When you first walk into your average gym, you’re greeted by a counter, large windows and a huge open space with countless levers and pulleys: The Machines. Rows and rows of metal contraptions designed to safely execute specific movements on a fixed path.
“That’s a great idea!” And in theory, it is. In practice however, it is not optimal for your health or your potential gains in the gym.
Free weights, on the other hand, do more than just build the targeted muscle group. Take the bench press, for instance. When you’re executing a proper bench press you’ll feel your abdominals, obliques and back all working together in an isometric hold to keep your body stationary under the weight. A smaller subsection of your body – your shoulders, forearms and neck muscles – are working jointly to stabilize the load and keep it from waving front to back. So, not only are your chest and triceps pushing the weight, a large portion of your upper body is getting worked at the same time. That is something that machines cannot replicate.
The movement path of that barbell is also a point of concern. Your body, my body and your neighbor’s body are all different. Different arm lengths, different torso sizes, broader shoulders…. And the list goes on. But a machine is on a fixed path, meaning you cannot deviate from how the machine allows you to move. For some, that’s fine; you don’t need to move any differently. For others, however, being on a fixed path can potentially end in injury. Weak tendons in a particular path of movement, for example, can be irritated by moving in that path routinely. “RSI,” or repetitive strain injuries, can also be agitated by the constant fixed movements. With free weights, you want to get the movement as close to constant as possible, but the extra freedom allows you to change your form as necessary.
Finally, time, as they say, is money. Why waste it on complete isolation exercises, increasing your total work load by two or three times, when you can accomplish the same task with compound free weight movements? As I mentioned before, the bench press will not only target your chest and triceps, but most of your upper body. Just as the squat will help your upper back, glutes, lower back, calves and core just as much as your legs.

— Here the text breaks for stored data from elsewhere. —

- monoclinic C2 Cu1 N2 Se2 in No. 12, under 2 GPa pressure: rVV10 (remark: doubtful) density of states within about 0.2 eV of the Fermi level 0.351 states/eV per atom, largest spin moment on one atom 0.000 μB
- α-Sr₂CrO₄ in No. 139, uud spin arrangement: PBEsol lattice constant a 3.747 Å, lattice constant c 12.53 Å, density 5.499 g/cm³, mean distance to the nearest neighbour 2.069 Å [experimental value: Sr2CrO4 (I4/mmm): a = 3.819, c = 12.505 Å (powder XRD)]
- MnFe3PtCo in Pmm2: PET-OMat-S (machine-learned potential) lowest optical phonon at the zone centre (negative if imaginary) 92.39 cm⁻¹
- monoclinic Ge2 Mo1 Si2 W1 in No. 12, under 2.5 GPa pressure: PBEsol+DMFT largest lasting moment of a d shell in the paramagnet 0.017 μB, largest instantaneous moment of a d shell 1.687 μB, mass enhancement of the quasiparticles 1.034
- PtAlIn in P4/nmm: HSE12+SOC calculated band gap 0.00 eV
- rock-salt YSe: r2SCAN density of states within about 0.2 eV of the Fermi level 0.488 states/eV per atom, mean Fermi velocity 8.616 10⁵ m/s, shear modulus (Hill average) 36.68 GPa, Young's modulus (Hill average) 96.22 GPa, elastic constant C11 209.5 GPa, elastic constant C12 22.86 GPa
- tetragonal Co1 Ni1 Ti2 in No. 139: r2SCAN bulk modulus 166 GPa
- cubic Bi1 P3 Y4 in No. 221: vdW-DF2 bulk modulus 70 GPa
- tetragonal Al4 N3 Sb1 in No. 115: PBEsol density of states within about 0.2 eV of the Fermi level 0.350 states/eV per atom
- rhombohedral C3 Si1 Sn4 in No. 160: BEEF-vdW density of states within about 0.2 eV of the Fermi level 0.342 states/eV per atom
- triclinic Nb3 Ta10 in No. 2, under 6 GPa pressure: r2SCAN longest distance from Nb to its first shell of neighbours 2.842 Å, change in volume -2.884 %
- tetragonal Cr1 O6 Sr2 Ta1 in No. 127: LDA+U (remark: not the ground state) largest spin moment on one atom 2.743 μB
- trigonal Ba1 H6 Mg1 Sr1 in No. 156: HSE06 calculated band gap 3.83 eV
- hexagonal Ag1 In3 Ir2 Y3 in No. 189, under 2 GPa pressure: optB88-vdW density of states within about 0.2 eV of the Fermi level 0.659 states/eV per atom
- tetragonal Fe2 Mg4 Rh8 Ta1 Zr1 in No. 139: PBEsol volume 14.6 Å³/atom
- hexagonal Ca1 Ni1 Si2 in No. 194: TM formation energy -0.62 eV/atom
- rhombohedral F6 Ni1 Pt1 in No. 148: HSE06 volume 12.6 Å³/atom [experimental value: volume = 12.00 Å³/atom (diffraction)]
- Lu2GeBr2 in P-3m1: PET-OMAD-S+D3(BJ) (machine-learned potential) (remark: without LO-TO splitting) highest zone-center phonon 218 cm-1
- rhombohedral Cl6 In1 K1 Ti1 Tl1 in No. 146: HSE06 magnetic moment 0.10 μB/atom
- monoclinic Fe2 N3 Na1 Sr2 in No. 15, [100] axis strained uniaxially by -1.5%: r2SCAN electron effective mass 1.45 m_e
- monoclinic Cd1 I2 O2 Sn2 in No. 12: rev-vdW-DF2 formation energy -1.16 eV/atom
- orthorhombic Ag2 Cu1 In1 S4 in No. 39: N12 (remark: doubtful: it includes the strain energy of another functional's geometry) energy relative to the I-4 order 5.540 meV/atom
- monoclinic Ca2 N3 P1 Sn1 Ti1 in No. 6, -1.2% (001) biaxial strain: HSE06 lattice constant a 6.081 Å, lattice constant b 3.249 Å, lattice constant c 6.335 Å, density 4.541 g/cm³, mean distance to the nearest neighbour 2.175 Å, shortest distance from Ca to its first shell of neighbours 2.391 Å
- orthorhombic Hf3 Si4 Ta3 in No. 38, [100] axis strained uniaxially by +2%: PET-OMAD-S (machine-learned potential) energy relative to the unstrained cell 3.124 meV/atom, uniaxial stress, positive in tension 2.822 GPa
- Na2ScCrSe4 in P2/m, spins 120° spiral: HSE06 largest spin moment on one atom 3.118 μB, energy relative to the parallel start 17.40 meV per Cr atom
- rhombohedral Al4 Mn1 Pd2 in No. 166, FM: r2SCAN density of states within about 0.4 eV of the Fermi level 0.440 states/eV per atom, spin polarisation near the Fermi level -27.49 %, largest spin moment on one atom 3.296 μB
- orthorhombic Fe5 Ni1 Pd1 Pt1 in No. 38, +0.5% (001) biaxial strain: EAM (force field) volume 12.2 Å³/atom
- Li2GeF6 in P321: SCAN (remark: doubtful) hole mass (harmonic mean over directions) 5.579 m_e
- monoclinic C3 Lu2 Mo2 in No. 12, +1.5% (001) biaxial strain: PET-OMat-S (machine-learned potential) volume 14.5 Å³/atom
- Sr2MgCl6 in C2/m: r2SCAN+D3(BJ) formation energy -2.61 eV/atom
- rhombohedral Cd3 Mg1 Se3 Te1 in No. 160: MACE-MPA-0 (machine-learned potential) volume 31.1 Å³/atom
- monoclinic Al5 As2 N3 in No. 5: MACE-MPA-0+D3(BJ) (machine-learned potential) bulk modulus 144 GPa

Simulation summary

formula & symmetry & case & method & remark & overall reaction energy per atom removed [eV] \\
\hline
(1̄11) face of β-ZrF₄ & - & reaction Zr* + 4 F* + 2 HCOOH(g) → Zr vacancy + ZrF2(HCOO)2(g) + 2 HF(g) at a top Zr atom (originally bonded to 6 F), 1.80 nm² cell & ωB97M-V//r2SCAN+rVV10 & r2SCAN+rVV10 missed its lab check on which materials etch & 3.08 \\
bulk Ga2O3 & C2/m & etch reaction 1/2 Ga2O3(s) + 3 Hacac(g) → Ga(acac)3(g) + 1.5 H2O(g) & RPBE//r2SCAN+rVV10 & only r2SCAN+rVV10 has a lab check's verdict & -0.11 \\
MgCl₂(101̄4) facet & - & reaction Mg* + 2 Cl* + 2 H2(g) → Mg vacancy + MgH2(g) + 2 HCl(g) at a top Mg atom (originally bonded to 5 Cl), 1.56 nm² cell & ωB97M-V//r2SCAN+rVV10 & r2SCAN+rVV10 missed its lab check on which materials etch & 7.08 \\
bulk AlF3 & R-3c & etch reaction AlF3(s) + 2 Hdmae(g) → AlF(dmae)2(g) + 2 HF(g) (dmae = 2-dimethylaminoethoxide) & ωB97M-V//r2SCAN+rVV10 & only r2SCAN+rVV10 has a lab check's verdict & 2.16 \\
amorphous Al₂O₃ with 7.2×10¹⁴ F atoms/cm² & - & reaction Al* + 3 F* + Hhfac(g) → Al vacancy + AlF2(hfac)(g) + HF(g) at a top Al atom (originally bonded to 2 O and 2 F), 1.11 nm² cell & r2SCAN+rVV10 & this method missed its lab check on which materials etch; one patch of a glass that a learned potential made; the surface is metastable, as it has a lower form & 2.37 \\
NiCl2(10-14) & - & reaction Ni* + 2 Cl* + 2 HBr(g) → Ni vacancy + NiBr2(g) + 2 HCl(g) at a top Ni atom (originally bonded to 5 Cl), 1.44 nm² cell & RPBE//r2SCAN+rVV10 & r2SCAN+rVV10 missed its lab check on which materials etch & 1.05 \\
solid LaCl₃ & P63/m & etch reaction LaCl3(s) + 2 pyridine(g) → LaCl3(py)2(g) (py = pyridine) & rev-vdW-DF2//r2SCAN+rVV10 & only r2SCAN+rVV10 has a lab check's verdict & 0.83 \\
solid CdF₂ & Fm-3m & etch reaction CdF2(s) + 2 CH4(g) → Cd(CH3)2(g) + 2 HF(g) & rev-vdW-DF2//r2SCAN+rVV10 & only r2SCAN+rVV10 has a lab check's verdict & 3.89 \\
bulk ZnO & P63mc & etch reaction ZnO(s) + 2 HCl(g) + pyridine(g) → ZnCl2(py)(g) + H2O(g) (py = pyridine) & HSE06-D3(BJ)//r2SCAN+rVV10 & only r2SCAN+rVV10 has a lab check's verdict & -1.16 \\
(100) face of β-ZrF₄ & - & reaction Zr* + 4 F* + 4 Al(CH3)3(g) → Zr vacancy + Zr(CH3)4(g) + 4 AlF(CH3)2(g) at a top Zr atom (originally bonded to 6 F), 1.54 nm² cell & RPBE//r2SCAN+rVV10 & r2SCAN+rVV10 missed its lab check on which materials etch & 2.18 \\
fluorinated In₂O₃(111) surface of the bixbyite phase at a F coverage of 3.4 nm⁻² & - & reaction In* + 3 F* + 2 Ga(NMe2)3(g) → In vacancy + InF(NMe2)2(g) + 2 GaF(NMe2)2(g) at a top In atom (originally bonded to 3 O and 3 F), 1.78 nm² cell & RPBE//r2SCAN+rVV10 & r2SCAN+rVV10 missed its lab check on which materials etch & 3.19 \\
YF₃(010) facet & - & reaction Y* + 3 F* + 2 Al(CH3)3(g) → Y vacancy + YF(CH3)2(g) + 2 AlF(CH3)2(g) at a top Y atom (originally bonded to 8 F), 1.66 nm² cell & r2SCAN+rVV10 & this method missed its lab check on which materials etch & 7.72 \\
LaF₃(0001) facet & - & reaction La* + 3 F* + 3 HCOOH(g) → La vacancy + La(HCOO)3(g) + 3 HF(g) at a top La atom (originally bonded to 9 F), 1.33 nm² cell & ωB97M-V//r2SCAN+rVV10 & r2SCAN+rVV10 missed its lab check on which materials etch & 6.18 \\
ZrO₂(1̄11) (monoclinic, fluorinated surface, 18.0 F/nm²) & - & reaction Zr* + 4 F* + 2 H2(g) → Zr vacancy + ZrH2F2(g) + 2 HF(g) at a top Zr atom (originally bonded to already come out onto the surface, 6.4 Å from its site, and has 6 F), in a rebuilt form of the surface, 1.33 nm² cell & RPBE//r2SCAN+rVV10 & r2SCAN+rVV10 missed its lab check on which materials etch; the surface has many rebuilt forms, and lower ones may exist; the surface is metastable, as it has a lower form & 5.25 \\
CaF₂(111) facet & - & reaction Ca* + 2 F* + Hhfac(g) → Ca vacancy + CaF(hfac)(g) + HF(g) at a top Ca atom (originally bonded to 7 F), 1.52 nm² cell & r2SCAN+rVV10 & this method missed its lab check on which materials etch & 5.70 \\
HfF4(100) with one added HfF4 unit & - & reaction Hf* + 4 F* + SiI4(g) → HfF3I(g) + SiFI3(g) at the added Hf atom (originally bonded to 6 F), 1.52 nm² cell & RPBE//r2SCAN+rVV10 & r2SCAN+rVV10 missed its lab check on which materials etch & -0.26 \\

Simulation summary

* Zn2GaAsO6 (space group C2/c), electrons: r2SCAN+SOC Seebeck coefficient at 900 K (doping 1e+18 per cm³) -468 μV/K, Seebeck coefficient at 900 K (doping 1e+19 per cm³) -274 μV/K, Seebeck coefficient at 900 K (doping 1e+20 per cm³) -109 μV/K
* tetragonal Mg2CdZn2Te5 (space group No. 119), valence-band holes: r2SCAN+SOC Seebeck coefficient at 900 K (doping 1e+18 per cm³) 646 μV/K, Seebeck coefficient at 900 K (doping 1e+19 per cm³) 448 μV/K, Seebeck coefficient at 900 K (doping 1e+20 per cm³) 256 μV/K, Seebeck coefficient at 900 K (doping 1e+21 per cm³) 95 μV/K
* orthorhombic MgHfN2 (space group No. 62), valence-band holes: HSE06+SOC Seebeck coefficient at 900 K (doping 1e+18 per cm³) 579 μV/K, Seebeck coefficient at 900 K (doping 1e+19 per cm³) 382 μV/K, Seebeck coefficient at 900 K (doping 1e+20 per cm³) 196 μV/K, Seebeck coefficient at 900 K (doping 1e+21 per cm³) 80 μV/K
* antifluorite dimagnesium plumbide, valence-band holes: r2SCAN+SOC (remark: The undoped crystal's own electrons and holes change the coefficient by 10 μV/K or more up to 10²⁰ per cm³ at 300 K, up to 10²⁰ at 600 K and up to 10²⁰ at 900 K, and the second set's often at heavier doping and lower temperature too. Those values, of which some even have their sign reversed, hang on the overlap, and on giving electrons and holes the same relaxation time. r2SCAN can close a real gap. HSE06 gives these bands no gap) Seebeck coefficient at 900 K (doping 1e+18 per cm³) -83 μV/K, Seebeck coefficient at 900 K (doping 1e+19 per cm³) -79 μV/K, Seebeck coefficient at 900 K (doping 1e+20 per cm³) -41 μV/K, Seebeck coefficient at 900 K (doping 1e+21 per cm³) 60 μV/K
* hexagonal ScGaO3 (space group No. 194), conduction electrons: HSE06+SOC Seebeck coefficient at 900 K (doping 1e+18 per cm³) -518 μV/K, Seebeck coefficient at 900 K (doping 1e+19 per cm³) -322 μV/K, Seebeck coefficient at 900 K (doping 1e+20 per cm³) -147 μV/K
* monoclinic RbTaO3 (space group C2/m), holes: r2SCAN+SOC (remark: The holes are so heavy that they may hop rather than move in bands, which the calculation assumes) Seebeck coefficient at 900 K (doping 1e+18 per cm³) 818 μV/K, Seebeck coefficient at 900 K (doping 1e+19 per cm³) 620 μV/K, Seebeck coefficient at 900 K (doping 1e+20 per cm³) 422 μV/K, Seebeck coefficient at 900 K (doping 1e+21 per cm³) 225 μV/K
* Tl3VSe4 (space group I-43m), holes: HSE06+SOC Seebeck coefficient at 900 K (doping 1e+18 per cm³) 815 μV/K, Seebeck coefficient at 900 K (doping 1e+19 per cm³) 617 μV/K, Seebeck coefficient at 900 K (doping 1e+20 per cm³) 418 μV/K, Seebeck coefficient at 900 K (doping 1e+21 per cm³) 221 μV/K
* In7RhGeO8 (space group F-43m), holes: r2SCAN+SOC (remark: The undoped crystal's own electrons and holes change the coefficient by 10 μV/K or more up to 10¹⁹ per cm³ at 900 K, and the second set's often at heavier doping and lower temperature too. Those values hang on the gap, and on giving electrons and holes the same relaxation time. r2SCAN usually makes a gap too narrow. HSE06 gives these bands a gap of 1.66 eV; The holes are so heavy that they may hop rather than move in bands, which the calculation assumes) Seebeck coefficient at 900 K (doping 1e+18 per cm³) 4 μV/K, Seebeck coefficient at 900 K (doping 1e+19 per cm³) 662 μV/K, Seebeck coefficient at 900 K (doping 1e+20 per cm³) 485 μV/K, Seebeck coefficient at 900 K (doping 1e+21 per cm³) 284 μV/K
* tetragonal Ag2CdO4 (space group No. 141), conduction electrons: r2SCAN+SOC (remark: The undoped crystal's own electrons and holes change the coefficient by 10 μV/K or more up to 10¹⁸ per cm³ at 600 K and up to 10¹⁹ at 900 K, and the second set's often at heavier doping and lower temperature too. Those values hang on the gap, and on giving electrons and holes the same relaxation time. r2SCAN usually makes a gap too narrow. HSE06 gives these bands a gap of 1.99 eV) Seebeck coefficient at 900 K (doping 1e+18 per cm³) -235 μV/K, Seebeck coefficient at 900 K (doping 1e+19 per cm³) -407 μV/K, Seebeck coefficient at 900 K (doping 1e+20 per cm³) -372 μV/K, Seebeck coefficient at 900 K (doping 1e+21 per cm³) -184 μV/K
* monoclinic Ag5InF8 (space group No. 12), valence-band holes: HSE06+SOC (remark: The holes are so heavy that they may hop rather than move in bands, which the calculation assumes) Seebeck coefficient at 900 K (doping 1e+18 per cm³) 861 μV/K, Seebeck coefficient at 900 K (doping 1e+19 per cm³) 662 μV/K, Seebeck coefficient at 900 K (doping 1e+20 per cm³) 464 μV/K, Seebeck coefficient at 900 K (doping 1e+21 per cm³) 268 μV/K
* orthorhombic CN (space group No. 58), valence-band holes: HSE06+SOC Seebeck coefficient at 900 K (doping 1e+18 per cm³) 588 μV/K, Seebeck coefficient at 900 K (doping 1e+19 per cm³) 391 μV/K, Seebeck coefficient at 900 K (doping 1e+20 per cm³) 201 μV/K, Seebeck coefficient at 900 K (doping 1e+21 per cm³) 65 μV/K
* Bi2MgO4 (space group C2/m), electrons: HSE06+SOC Seebeck coefficient at 900 K (doping 1e+18 per cm³) -578 μV/K, Seebeck coefficient at 900 K (doping 1e+19 per cm³) -381 μV/K, Seebeck coefficient at 900 K (doping 1e+20 per cm³) -194 μV/K, Seebeck coefficient at 900 K (doping 1e+21 per cm³) -81 μV/K
* monoclinic CdC4N2H4Cl2 (space group No. 12), valence-band holes: r2SCAN+SOC Seebeck coefficient at 900 K (doping 1e+18 per cm³) 799 μV/K, Seebeck coefficient at 900 K (doping 1e+19 per cm³) 601 μV/K, Seebeck coefficient at 900 K (doping 1e+20 per cm³) 403 μV/K, Seebeck coefficient at 900 K (doping 1e+21 per cm³) 212 μV/K
* hexagonal Sr4Nb2O9 (space group No. 176), conduction electrons: HSE06+SOC Seebeck coefficient at 900 K (doping 1e+18 per cm³) -748 μV/K, Seebeck coefficient at 900 K (doping 1e+19 per cm³) -550 μV/K, Seebeck coefficient at 900 K (doping 1e+20 per cm³) -353 μV/K, Seebeck coefficient at 900 K (doping 1e+21 per cm³) -159 μV/K
* tetragonal lutetium digermanate, conduction electrons: HSE06+SOC Seebeck coefficient at 900 K (doping 1e+18 per cm³) -524 μV/K, Seebeck coefficient at 900 K (doping 1e+19 per cm³) -327 μV/K, Seebeck coefficient at 900 K (doping 1e+20 per cm³) -149 μV/K
* rhombohedral Li8CeO6 (space group No. 148), conduction electrons: HSE06+SOC (remark: The electrons are so heavy that they may hop rather than move in bands, which the calculation assumes) Seebeck coefficient at 900 K (doping 1e+18 per cm³) -924 μV/K, Seebeck coefficient at 900 K (doping 1e+19 per cm³) -726 μV/K, Seebeck coefficient at 900 K (doping 1e+20 per cm³) -527 μV/K, Seebeck coefficient at 900 K (doping 1e+21 per cm³) -331 μV/K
Calculated properties

Q: What does r²SCAN give for tetragonal AlF3 (No. 129)?
A: The average on-site IFC (Al) is 397 N/m and the average on-site IFC (F) is 183 N/m.

Q: What does r2SCAN+U and HSE06 give for tetragonal SnCrBiO6 (No. 102) (remark: signs depend on the cell's orientation)?
A: The e15 component of the piezoelectric stress tensor is 0.04 C m⁻², the e31 component of the piezoelectric stress tensor is 0.07 C m⁻² and the e33 component of the piezoelectric stress tensor is -0.08 C m⁻².

Q: What does r²SCAN give for cubic Rh3La4 (No. 220)?
A: The La-projected mean phonon frequency is 86 cm-1 and the Rh-projected mean phonon frequency is 70 cm-1.

Task: estimate the r²SCAN result for orthorhombic MoZn3N4 (No. 31) (for T = 600 K).
Answer: phonon frequency below which 50% of the heat is carried for a grain size of 100 nm 87 cm-1 and phonon frequency below which 90% of the heat is carried for a grain size of 100 nm 187 cm-1

Q: What does r²SCAN give for monoclinic KBPO4F (No. 9) (for T = 300 K)?
A: The median velocity of phonons carrying heat along the worst-conducting direction is 1.9 km/s and the median phonon lifetime (heat-carrying modes, minimum-κ direction) is 4.2 ps.

Q: What does r²SCAN give for Ba3LaRhO6 (R-3c)?
A: The highest polar LO phonon frequency is 531 cm-1.

Task: estimate the r²SCAN result for monoclinic AuCsSe3 (No. 15).
Answer: hole polaron coupling constant α 1.3 and electron polaron coupling constant α 1.0

Q: What does HSE06+SOC give for orthorhombic FeTaP (No. 62)?
A: The intrinsic carrier concentration ni at T = 300 K is 1.2e+21 per cm³, the intrinsic carrier concentration ni at T = 600 K is 1.2e+21 per cm³ and the intrinsic carrier concentration ni at T = 900 K is 1.4e+21 per cm³.

Q: What does r2SCAN+U give for rhombohedral VSiF6 (No. 148)?
A: The single-axis rms displacement u_rms (V, 298 K) is 0.081 Å, the single-axis rms displacement u_rms (Si, 298 K) is 0.078 Å and the single-axis rms displacement u_rms (F, 298 K) is 0.106 Å.

Task: estimate the HSE06+SOC result for electron carriers in monoclinic BaVO6P (No. 14) (remark: The electrons are so heavy that they may hop rather than move in bands, which the calculation assumes).
Answer: thermopower at 600 K for a doping level of 1e+18 cm⁻³ -762 uV/K, thermopower at 600 K for a doping level of 1e+19 cm⁻³ -564 uV/K, thermopower at 600 K for a doping level of 1e+20 cm⁻³ -365 uV/K and thermopower at 600 K for a doping level of 1e+21 cm⁻³ -162 uV/K

Task: estimate the r²SCAN result for tetragonal Cu2YKO4 (No. 123).
Answer: mean phonon frequency 286 cm-1, Debye temperature θD from the average phonon frequency 549 K, widest gap in the phonon density of states 0 cm-1, zero-point energy 53.2 meV/atom and specific heat capacity at constant volume cV (T = 298 K) 0.523 J/(g K)

Q: What does r²SCAN give for InBF4 (Pnma)?
A: The ω_max is 1143 cm-1, the highest long-wavelength LO phonon frequency ωLO is 1143 cm-1, the mean phonon frequency is 371 cm-1, the Debye temperature θD from the average phonon frequency is 711 K, the widest gap in the phonon density of states is 237 cm-1 and the zero-point energy is 68.9 meV/atom.

Task: estimate the r²SCAN result for tetragonal Ti3B2 (No. 127).
Answer: percentage lattice strain Δa/a at 1% volume dilatation 0.30 and percent c-axis strain at 1% volumetric strain 0.40

Q: What does r2SCAN+SOC give for CuPt-ordered InAs0.5P0.5 (remark: The undoped crystal's own electrons and holes change the coefficient by 10 μV/K or more up to 10¹⁸ per cm³ at 600 K and up to 10¹⁹ at 900 K, and the second set's often at heavier doping and lower temperature too. Those values, of which some even have their sign reversed, hang on the gap, and on giving electrons and holes the same relaxation time. r2SCAN usually makes a gap too narrow. HSE06 gives these bands a gap of 0.74 eV)?
A: The undoped Seebeck coefficient at 300 K in the density-of-states scattering model is -758 uV/K, the undoped Seebeck coefficient at 600 K in the density-of-states scattering model is -362 uV/K and the undoped Seebeck coefficient at 900 K in the density-of-states scattering model is -230 uV/K.

Q: What does r²SCAN give for tetracalcium phosphate (Ca4O9P2)?
A: The high-frequency dielectric constant is 2.82, the ε_ionic is 7.63, the refraction index is 1.68, the optical birefringence is 0.009, the normal-incidence reflectance below the band gap is 0.064 and the high-frequency polarizability α∞ is 17.8 Å³ per formula unit.
Experimentally, it has a refractive index of 1.651 (at 589 nm, middle principal value).

Q: What does r²SCAN give for swedenborgite (Be4NaSbO7) (for T = 300 K)?
A: The phonon thermal conductivity is 18 W/m·K, the phonon thermal conductivity of the isotopically pure crystal is 18 W/m·K, the lattice thermal conductivity of a polycrystal with 100 nm grains is 9.2 W/m·K, the lattice thermal diffusivity is 6.2 mm²/s, the CV per unit volume is 2.90 MJ/(m³ K) and the heat-capacity-weighted mean anharmonic linewidth relative to frequency (%) is 1.5.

Formula; Case; Theory; Remark; Result
low-k organosilicate glass (SiCOH) with a 1:1 CH3:Si ratio (Si22C22O33H66 supercell); reaction Si-O + HCl → Si-Cl + H-O of one molecule with one Si-O bond, in the transition state, for a 1.61 Å bond chosen as representative, where the Si under attack is bound to 3 O and 1 C and the departing O to 2 Si at 149° to the bond; r2SCAN+rVV10; the glass is a bond-switching model; "QTAIM charge of the attacked Si center 3.05 e; Bader charge of the leaving oxygen -1.51 e; atoms-in-molecules (AIM) net charge of the molecule's chlorine -0.75 e; partial charge (Bader) on the transferred H 0.65 e"
porous organosilicate glass (SiCOH) with two methyl groups to three Si (modelled as Si27C18O45H54); reaction Si-CH3 + NH3 → Si-NH2 + CH4 of one molecule with one Si-CH3 bond, at one 1.84 Å bond picked for a low transition state and for a low product, with the attacked Si bonded to 3 O and 1 C, and the leaving C to 3 H and 1 Si at angles of 111°, 111° and 111° to the bond, before the molecule comes; r2SCAN+rVV10; the glass is a bond-switching model; "QTAIM charge of the attacked Si center 3.15 e; Bader charge of the leaving carbon -0.77 e"
hydrogenated amorphous SiCN with 39 atomic percent hydrogen (simulated as Si36N22C28H54); reaction Si-C + CH3OH → Si-OCH3 + H-C of one molecule with one Si-C bond, prior to the molecule's approach to one 1.89 Å bond taken as typical, where the attacked silicon bonds to 3 N and 1 C and the departing carbon to 2 H and 2 Si, making angles of 107°, 110° and 115° with the bond; r2SCAN+rVV10; the glass is a bond-switching model; "QTAIM charge of the attacked Si center 3.00 e; Bader charge of the leaving carbon -1.45 e"
hydrogenated amorphous silicon, with 10% H (modelled as H12Si108); reaction Si-H + H2O → Si-OH + H2 of one molecule with one Si-H bond, at one 1.49 Å bond picked as typical, with the attacked Si bonded to H at 1.49, H at 1.49, Si at 2.34 and Si at 2.36 Å, and the leaving H to 1 Si, with the molecule beside it, before it reacts; r2SCAN+rVV10; a learned potential made the glass; "QTAIM charge of the attacked Si center 1.23 e; Bader charge of the leaving hydrogen -0.64 e; atoms-in-molecules (AIM) net charge of the molecule's oxygen -1.28 e; partial charge (Bader) on the transferred H 0.61 e"
a-SiN:H with 20 at.% H (Si44N62H26 model); reaction Si-N + CH3OH → Si-OCH3 + H-N of one molecule with one Si-N bond, at one 1.74 Å bond picked as typical, with the attacked Si bonded to 1 H and 3 N, and the leaving N to 3 Si at angles of 111° and 126° to the bond, with the molecule beside it, before it reacts; r2SCAN+rVV10; the glass is a bond-switching model; "QTAIM charge of the attacked Si center 3.01 e; Bader charge of the leaving nitrogen -2.32 e; atoms-in-molecules (AIM) net charge of the molecule's oxygen -1.22 e; partial charge (Bader) on the transferred H 0.64 e"
non-crystalline Si2N2O; reaction Si-N + NH3 → Si-NH2 + H-N of one molecule with one Si-N bond, at one 1.76 Å bond picked for a low transition state, with the attacked Si bonded to 2 O and 2 N, and the leaving N to 3 Si at angles of 116° and 130° to the bond, in the product; r2SCAN+rVV10; a learned potential made the glass; "QTAIM charge of the attacked Si center 3.20 e; Bader charge of the leaving nitrogen -2.08 e; atoms-in-molecules (AIM) net charge of the molecule's nitrogen -1.66 e; partial charge (Bader) on the transferred H 0.50 e"
a-SiC:H with 42 at.% H (modeled as Si40C44H60); reaction Si-Si + NH3 → Si-NH2 + H-Si of one molecule with one Si-Si bond, at one 2.39 Å bond picked for a low transition state, with the attacked Si bonded to 2 C and 2 Si, and the leaving Si to 1 H, 2 C and 1 Si at angles of 98°, 116° and 116° to the bond, in the product; r2SCAN+rVV10; the glass is a bond-switching model; "QTAIM charge of the attacked Si center 2.38 e; Bader charge of the leaving silicon 2.72 e; atoms-in-molecules (AIM) net charge of the molecule's nitrogen -1.57 e; partial charge (Bader) on the transferred H -0.68 e"
Si28B24N54C8H10 model of amorphous SiBCN with 8 at.% hydrogen; reaction Si-C + NH3 → Si-NH2 + H-C of one molecule with one Si-C bond, transition state of attack on Si bonded to 3 N and 1 C, at one 1.93 Å bond chosen for a low-energy TS, the leaving C linked to 2 B and 2 Si with angles of 95°, 112° and 129° to that bond; r2SCAN+rVV10; the glass is a bond-switching model; "QTAIM charge of the attacked Si center 3.09 e; Bader charge of the leaving carbon -2.45 e; atoms-in-molecules (AIM) net charge of the molecule's nitrogen -1.55 e; partial charge (Bader) on the transferred H 0.47 e"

Machines do serve a purpose, though. As mentioned, machines are the kings of isolation. Supplementing your main lifts with exercise machines can help bring up weak points in your physique. A technique not often explored is pre-exhausting muscle groups to ensure you’re lifting with the right groups. Fixed-path machines are great for this technique. Before hopping on the flat bench, isolate your triceps and work them. When you go to lift the barbell off your chest, you can be sure it’s your chest doing the work.
So, the next time you walk into your gym ready to get to work on building that perfect physique, greet the front counter, take in the sights, but don’t stop at the machines. Walk on by. Head to the free weights and burn the calories. You will be thanking yourself later.